Did they have any swag?  Not that I could find so I danced.  I danced real hard.

UltimateBet:  I expected to walk into Ultimate Bet and find Dutch Boyd and the rest of “The Crew” on their knees pleading for UB not to drop them after all of the fallout across various message boards on the net.

No, no pleading but not much else going on there either.  No one seemed interested in talking to anyone entering these rooms with the exception of the cute girls working the front doors.

I did notice this big trend and that was how many people hired cute girls in skimpy outfits to stand at the doors to invite fat poker players in.  I felt like a gringo walking down Revolution Blvd in Tijuauna.  Oh and there are rumors that Hellmuth will be performing a live donkey show.

NEXT!!!

Doyle’s Room:  Okay I really liked this room.  Doyle’s site has a really nice design with the old west theme with wanted posters etc.  Well they did something similar with the suite.  You can go in and they have pictures all over the walls of Doyle, Caro, Greenstein and more going back many years.  It was fun to look at pictures of these guys in their twenties and thirties.

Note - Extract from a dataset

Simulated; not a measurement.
{"formula": "Co4MnSe8", "space_group": "F-43m", "property": "band gap", "method": {"name": "HSE06, without phonons or spin–orbit coupling", "program": "dft", "known_error": "In our tests HSE06 and r²SCAN disagreed on which magnets are half-metals, as on Co₂MnSi and Co₂FeSi, and we have no test of one spin's gap against measurement."}, "notes": ["HSE06 exaggerates a metal's splitting of the spins, and can make a half-metal of one that really has no such gap, or no moments.", "The calculation keeps the crystal's symmetry, so it could miss a gap that needs orbitals or charges to order, or atoms to pair.", "The remaining notes are on the crystal's structure and ground state.", "Without a U, r²SCAN can turn an insulating sulfide or selenide with moments into a metal, as r²SCAN did GaV₄S₈ in our tests, though most such metals had no gap in HSE06 either.", "r²SCAN can give a metal moments that are too large, or that the real one lacks, and can choose the wrong order."], "caution": "The crystal's structure or ground state is in some doubt; see the notes after the results.", "values": {"band_gap_eV": 0.0, "gap_of_one_spin_eV": 2.07}, "structure": {"cell": {"a": 10.031}, "sites": [["Co", "16e", 0.3785, 0.3785, 0.3785], ["Mn", "4a", 0, 0, 0], ["Se", "16e", 0.138, 0.138, 0.138], ["Se", "16e", 0.6117, 0.6117, 0.6117]], "relaxed_in": "r²SCAN", "starting_structure": "a calculated one from the Alexandria database"}, "ground_state": {"method": "r²SCAN", "program": "dft", "energy_above_hull_meV_per_atom": 42, "band_gap_eV": 0.0, "magnetic_order": "ferromagnetic"}, "notes_on_the_results": {"notes": ["It is a half-metal in HSE06: the minority spin has a gap of 2.07 eV, with the Fermi level about 0.2 eV above the gap's lower edge.", "In r²SCAN it is a half-metal too.", "The remaining notes are on the crystal's structure and ground state.", "The Mn ions lie on a symmetry axis and, by a rough count from the net moment, may have their d level partly filled. Uniform strains that split it led to no clearly lower state, but no run started from a Jahn–Teller distortion that alternates from ion to ion. So r²SCAN could have missed a gap that needs such a distortion, or an order of the orbitals or charges."]}, "run_times": {"this_property": ["HSE06 single point with band energies, 2 runs (13 atoms, 4×4×4 k-mesh, bands at 4 k-points, spin-polarised): 3.9 to 5.0 min each on 16 vCPUs (AMD EPYC).", "PBEsol+U single point, 2 runs (13 atoms, 2×2×2 k-mesh, spin-polarised): 7 to 10 s each on 4 vCPUs (AMD EPYC).", "PBEsol+U search for the lowest filling of the orbitals (13 atoms, 2×2×2 k-mesh, spin-polarised, light settings): 46 s on 4 vCPUs (AMD EPYC).", "Together these used 2.5 vCPU-hours."]}}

Another thing I noticed.  Swag bags, this was a good sign.  As I pretended to study the pictures on the wall my mind began to race.  How can I get one of those bags?  What unknown treasures might I find?  Will I have to sign up for more Viagra emails?  Ultimately yes.

Okay so I filled out another contest form and when asked by one of the cute girls there what games I played at their site I lied and said Badugi.  I don’t know what was more scarier, trying to keep up this charade or the distant glazed-over look that overtook the cute girl’s eyes when she heard the word Badugi.  I grabbed my swag bag and bailed before she went into full seizure and I would have to answer more questions.

What did I win for my efforts?

A Doyle’s room t-shirt, pen and notepad.  I will say though that the notepad is rather cool.  It’s not really a notepad, but actually in keeping with their old west motif it is an antique poker tracker.

This neat little device does not download hand histories from your computer or brain, but get this.  You actually have to take your Doyle’s room pen and fill out the information…BY HAND!!!!

But seriously, it’s a great promotional tool.  It actually has columns printed out where you can list the game you played, where, the date, the buy in and whether or not you won or lost.

All around good stuff.  Also if you’re interested Doyle will be in the suite every morning at 11am signing autographs.  And if you want the Dead Sea Scrolls version of his Super Systems 1 and 2 you can get those leatherbound and autographed by Doyle for only $300.

On to…

Poker Stars:  Their suite is closer to the parking lot which is cool for us fat people. You can arrive at the Rio at 11 am, stop at the Poker Stars suite fill up on soda at 11:15, make your way down the hallway and then stop at the Full Tilt room at 11:30, fill up on yet another soda and finally be in your designated tournament seat by noon.

Poker Stars I was kind of disappointed in.  No cute girls in skimpy outfits hanging out in front promising more action inside.  When I walked in not much action going on but plenty of comfortable seating all around.

In the back there is an altar you can worship at, but in all honesty it’s meaning was lost on me.  What you will see is a glass altar and encased in it is a guitar, and on this guitar there is the signature of 2 out of 3 of the WSOP Holy Trinity.  Greg Raymer “The Father”, Joe Hachem, “The Holy Ghost”, but it was apparent Chris Moneymaker “The son”s” name was missing.

I did see some Poker Stars hats on another table.  I didn’t ask anyone, I just grabbed one and left before I got caught up in another cult.  Would be the second time this week so far.

Well that was pretty much it.  I think tomorrow I will shave and go back for more.

The only issue I have with poker swag, is that in most cases they don’t cater to their largest demographic, and oh I really mean “largest” in the literal sense.  So far, there is not one company that makes a shirt that fits the morbidly obese poker player.

If one company would step up to the plate and offer their gear in sizes that I could wear, I would be a walking talking online poker site billboard.

But for now I guess I’ll just have to settle for rolling my mouse hard across Matusow’s genitals.